Find all complex triples $(x, y, z) $such that the following matrix is diagonalizable
$A = \begin{bmatrix}1&x&y \\ 0&2 & z \\0&0&1\end{bmatrix}$
my attempts : matrix A is an upper triangular matrix. so the the eigenvalues of A are diagonal entries $1,2,1$
This implies that $A$ is diagonalizable.
Case 1: if $x=y= z= 0$
case 2 : if $x\neq y \neq z \neq 0$
Now Im confused that How can i find all complex triples $(x, y, z) $such that the following matrix is diagonalizable
On
Guide:
The eigenvalues are $1$ and $2$.
We want the algebraic multiplicity to be equal to the geometric multiplicity for each eigenvalue. Hence for eigenvalue $1$, we have to make sure the geometric multiplicity is $2$.

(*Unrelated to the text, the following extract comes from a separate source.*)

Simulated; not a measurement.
{"formula": "NaMn3(CO3)4", "space_group": "R32", "property": "band gap", "method": {"name": "HSE06, without phonons or spin–orbit coupling", "program": "dft", "known_error": "In our tests HSE06 and r²SCAN disagreed on which magnets are half-metals, as on Co₂MnSi and Co₂FeSi, and we have no test of one spin's gap against measurement."}, "notes": ["HSE06 exaggerates a metal's splitting of the spins, and can make a half-metal of one that really has no such gap, or no moments.", "The calculation keeps the crystal's symmetry, so it could miss a gap that needs orbitals or charges to order, or atoms to pair.", "The remaining notes are on the crystal's structure and ground state.", "r²SCAN+U can choose the wrong magnetic order, or give one to a crystal that really has none."], "caution": "The crystal's structure or ground state is in some doubt; see the notes after the results.", "values": {"band_gap_eV": 0.0, "gap_of_one_spin_eV": 6.21, "sizes_of_the_largest_moments_within_atomic_spheres_μB": {"Mn": 4.03}}, "structure": {"cell": {"a": 9.652, "c": 7.947}, "sites": [["Na", "3a", 0, 0, 0], ["Mn", "9d", 0.535, 0, 0], ["C", "3b", 0, 0, 0.5], ["C", "9e", 0.4624, 0, 0.5], ["O", "9e", 0.5973, 0, 0.5], ["O", "9e", 0.8672, 0, 0.5], ["O", "18f", 0.0006, 0.2007, 0.8103]], "relaxed_in": "r²SCAN+U (U = 1.7 eV on Mn)", "starting_structure": "a calculated one from the Alexandria database"}, "ground_state": {"method": "r²SCAN+U", "program": "dft", "energy_above_hull_meV_per_atom": 19, "band_gap_eV": 0.0, "magnetic_order": "ferromagnetic", "kind_of_order_is_decided_in_this_method": false}, "notes_on_the_results": {"notes": ["It is a half-metal in HSE06: the minority spin has a gap of 6.21 eV, with the Fermi level about 2.0 eV above the gap's lower edge.", "In r²SCAN+U it is a half-metal too.", "The remaining notes are on the crystal's structure and ground state.", "The magnetic order is undecided, since the lowest states are too close to rank with confidence.", "The ground state's Fermi level lies about 0.3 eV below a gap of about 3.3 eV, with 1 hole between them for every 20 atoms. A functional without exact exchange, or a high symmetry, can spread out a carrier that the real crystal traps.", "The crystal comes out as a metal with its U, which suits insulators: a U favours moments, and an order of charges or orbitals that would open a gap can be missed."]}, "run_times": {"this_property": ["HSE06 single point with band energies, 2 runs (20 atoms, 100 k-points, bands at 7 k-points, spin-polarised): 1.8 to 2.3 min each on 16 vCPUs (AMD EPYC).", "PBEsol+U single point, 2 runs (20 atoms, 3×3×3 k-mesh, spin-polarised): 7 to 8 s each on 4 vCPUs (Intel Xeon).", "PBEsol+U search for the lowest filling of the orbitals (20 atoms, 3×3×3 k-mesh, spin-polarised, light settings): 16 s on 4 vCPUs (Intel Xeon).", "Together these used 68 vCPU-minutes."]}}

Make sure $A-1\cdot I=A-I$ has nullity $2$.
On
As you say, the eigenvalues are 1, 2, and 1. For $A$ to be diagonalizable, it must be the case that the $\lambda = 2$ eigenspace has dimension 1 and the $\lambda = 1$ eigenspace has dimension 2. Let’s find the eigenvectors with eigenvalue 1. $Av =\lambda v$ becomes $$ \begin{bmatrix} v_1 + v_2 x + v_3 y \\ 2 v_2 + v_3 z \\ v_3 \end{bmatrix} = \lambda \begin{bmatrix} v_1 \\ v_2 \\ v_3 \end{bmatrix}. $$ If $\lambda = 1$, this implies no restriction on $v_1$ (accounting for one dimension of the $\lambda= 1$ eigenspace) and the relation $$ \begin{bmatrix} x & y \\ 1 & z \end{bmatrix} \begin{bmatrix} v_2 \\ v_3 \end{bmatrix} = \begin{bmatrix} 0 \\ 0 \end{bmatrix} $$ among $v_2, v_3$. The latter matrix must have a one-dimensional kernel to account for the other dimension of the $\lambda = 1$ eigenspace. By the rank-nullity theorem, this implies a one-dimensional image (or column space). That linear dependence among the columns implies $x = a y$ and $1 = az$ for some $a$. Solving, we get $a = 1/z$, hence $x = y / z$, or $xz = y$.
On
This is equivalent to the fact that $$ A-I_3 = \begin{bmatrix} 0 &x&y \\ 0&1 & z \\ 0&0&0 \end{bmatrix} $$ is such that $dim(ker(A-I_3))=2$ which is, in turn, equivalent to $$ dim(Im(A-I_3))=1 $$ and the fact that the two columns $$ \begin{bmatrix} x&y \\ 1 & z \\ 0&0 \end{bmatrix} $$ are proportional. You finally find $$ xz=y $$
Diagonalizable means the minimal polynomial is squarefree. The full characteristic polynomial is $(\lambda - 1)^2 (\lambda - 2).$
Diagonalizable if and only if $$ (A - I)(A - 2I) = 0. $$ This gives a restriction on the triple $x,y,z.$ And, when we do have $y = xz,$ we have $$ \left( \begin{array}{ccc} 1&-x&-xz \\ 0&1&z \\ 0&0&1 \\ \end{array} \right) \left( \begin{array}{ccc} 1&x&xz \\ 0&2&z \\ 0&0&1 \\ \end{array} \right) \left( \begin{array}{ccc} 1&x&0 \\ 0&1&-z \\ 0&0&1 \\ \end{array} \right) = \left( \begin{array}{ccc} 1&0&0 \\ 0&2&0 \\ 0&0&1 \\ \end{array} \right) $$
On the other hand, if $y = xz + t$ with $t \neq 0$ we have $$ \frac{1}{t} \left( \begin{array}{ccc} 0&t&zt \\ 1&-x&-xz \\ 0&0&t \\ \end{array} \right) \left( \begin{array}{ccc} 1&x&xz +t \\ 0&2&z \\ 0&0&1 \\ \end{array} \right) \left( \begin{array}{ccc} x&t&0 \\ 1&0&-z \\ 0&0&1 \\ \end{array} \right) = \left( \begin{array}{ccc} 2&0&0 \\ 0&1&1 \\ 0&0&1 \\ \end{array} \right) $$